The Communist Party newspaper Global Times said the stage's "thin-skinned" aluminum-alloy exterior will easily burn up in the atmosphere, posing an extremely remote risk to people.
No plans to shoot down remnants: Pentagon
The U.S. Defence Department expects the rocket stage to fall to Earth on Saturday.
U.S. Defence Secretary Lloyd Austin said on Thursday there was no plan at this point to shoot down the remnants of the rocket.
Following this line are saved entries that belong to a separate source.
{"formula": "Ta6Br15 (per Ta6 cluster, not per Ta atom, for Ta, 77 K)", "source": "lab-measured", "effective paramagnetic moment [μB]": 1.34}
{"formula": "(Gd0.667Ce0.333)4(La0.334Ba0.333Sr0.333)4Cu6O18.8 (446 phase, for Gd)", "source": "lab-measured", "effective paramagnetic moment [μB]": 7.97}
{"formula": "Mn2O3 (AA'3B4O12-type perovskite, for Mn)", "source": "lab-measured", "effective paramagnetic moment [μB]": 5.51}
{"formula": "VF4(NH3) (for V, 293 K)", "source": "lab-measured", "effective paramagnetic moment [μB]": 1.83}
{"formula": "PrBa2Cu3O7 (orthorhombic 1-2-3, for Pr)", "source": "lab-measured", "effective paramagnetic moment [μB]": 2.67}
{"formula": "GdGa2 (P6/mmm, AlB2 type, for Gd)", "source": "lab-measured", "effective paramagnetic moment [μB]": 7.9}
{"formula": "CrCl2(N2H4)2 (for Cr)", "source": "lab-measured", "effective paramagnetic moment [μB]": 4.9}
{"formula": "FeCl2(H2O)4 (Curie-Weiss fit, for Fe)", "source": "lab-measured", "effective paramagnetic moment [μB]": 5.2}
{"formula": "NpOs2 (Fd-3m, for Np)", "source": "lab-measured", "effective paramagnetic moment [μB]": 2.3}
{"formula": "YbPd (for Yb)", "source": "lab-measured", "effective paramagnetic moment [μB]": 4.3}
{"formula": "Dy3Co11B4 (mean per Co atom, rare-earth contribution separated, for Co)", "source": "lab-measured", "effective paramagnetic moment [μB]": 2.55}
{"formula": "NdOs4P12 (Im-3, filled skutterudite, for Nd)", "source": "lab-measured", "effective paramagnetic moment [μB]": 3.03}
{"formula": "MoBr3 (for Mo, 298 K)", "source": "lab-measured", "effective paramagnetic moment [μB]": 1.2}
{"formula": "K4Cr(CN)6(H2O)2 (low-spin, for Cr, 300 K)", "source": "lab-measured", "effective paramagnetic moment [μB]": 3.4}
{"formula": "ErAu2 (I4/mmm, for Er)", "source": "lab-measured", "effective paramagnetic moment [μB]": 9.45}
{"formula": "Pr (α, paramagnetic state, for Pr, 298 K)", "source": "lab-measured", "effective paramagnetic moment [μB]": 3.56}
{"formula": "Ni2MnSb (Fm-3m, L2_1, per formula unit, one Mn, for Mn)", "source": "lab-measured", "effective paramagnetic moment [μB]": 4.06}
{"formula": "CoGa2O4 (Fd-3m, spinel, quenched from 1073 K, for Co)", "source": "lab-measured", "effective paramagnetic moment [μB]": 4.97}
{"formula": "K3MoCl6 (for Mo, 300 K)", "source": "lab-measured", "effective paramagnetic moment [μB]": 3.79}
{"formula": "NpBe13 (for Np)", "source": "lab-measured", "effective paramagnetic moment [μB]": 2.76}
{"formula": "HoBa2Cu3O7 (for Ho)", "source": "lab-measured", "effective paramagnetic moment [μB]": 10.4}
{"formula": "Np2C3 (I-43d, Pu2C3 type, for Np)", "source": "lab-measured", "effective paramagnetic moment [μB]": 1.7}
{"formula": "K3Cr(NO)(CN)5(H2O) (for Cr)", "source": "lab-measured", "effective paramagnetic moment [μB]": 1.87}
{"formula": "Tb5Si2Ge2 (P21/c, polycrystal, monoclinic Gd5Si2Ge2 type, for Tb)", "source": "lab-measured", "effective paramagnetic moment [μB]": 10.21}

Speaking with reporters, Austin said the hope was the rocket would land in the ocean.
White House press secretary Jen Psaki said at a Wednesday briefing that U.S. Space Command was "aware of and tracking the location" of the Chinese rocket.
The non-profit Aerospace Corp. expects the debris to hit the Pacific near the equator after passing over eastern U.S. cities.
The rocket's orbit is below 41 degrees north latitude, which means Canada won't be in harm's way should anything manage to make it to land. (Most of Canada is above 49 degrees north latitude, with the country's southernmost point being 42 degrees.)
The Long March 5B rocket carried the main module of Tianhe, or Heavenly Harmony, into orbit on April 29. China is planning 10 more launches to carry additional parts of the space station into orbit.
The roughly 30-metre-long stage would be among the biggest space debris to fall to Earth.
The rocket that fell last May was the heaviest debris to fall uncontrolled since the former Soviet space station Salyut 7 in 1991.
China's first space station, Tiangong-1, crashed into the Pacific Ocean in 2016 after Beijing confirmed it had lost control. In 2019, the space agency controlled the demolition of its second station, Tiangong-2, in the atmosphere.
In March, debris from a Falcon 9 rocket launched by U.S. aeronautics company SpaceX fell to Earth in Washington and on the Oregon coast.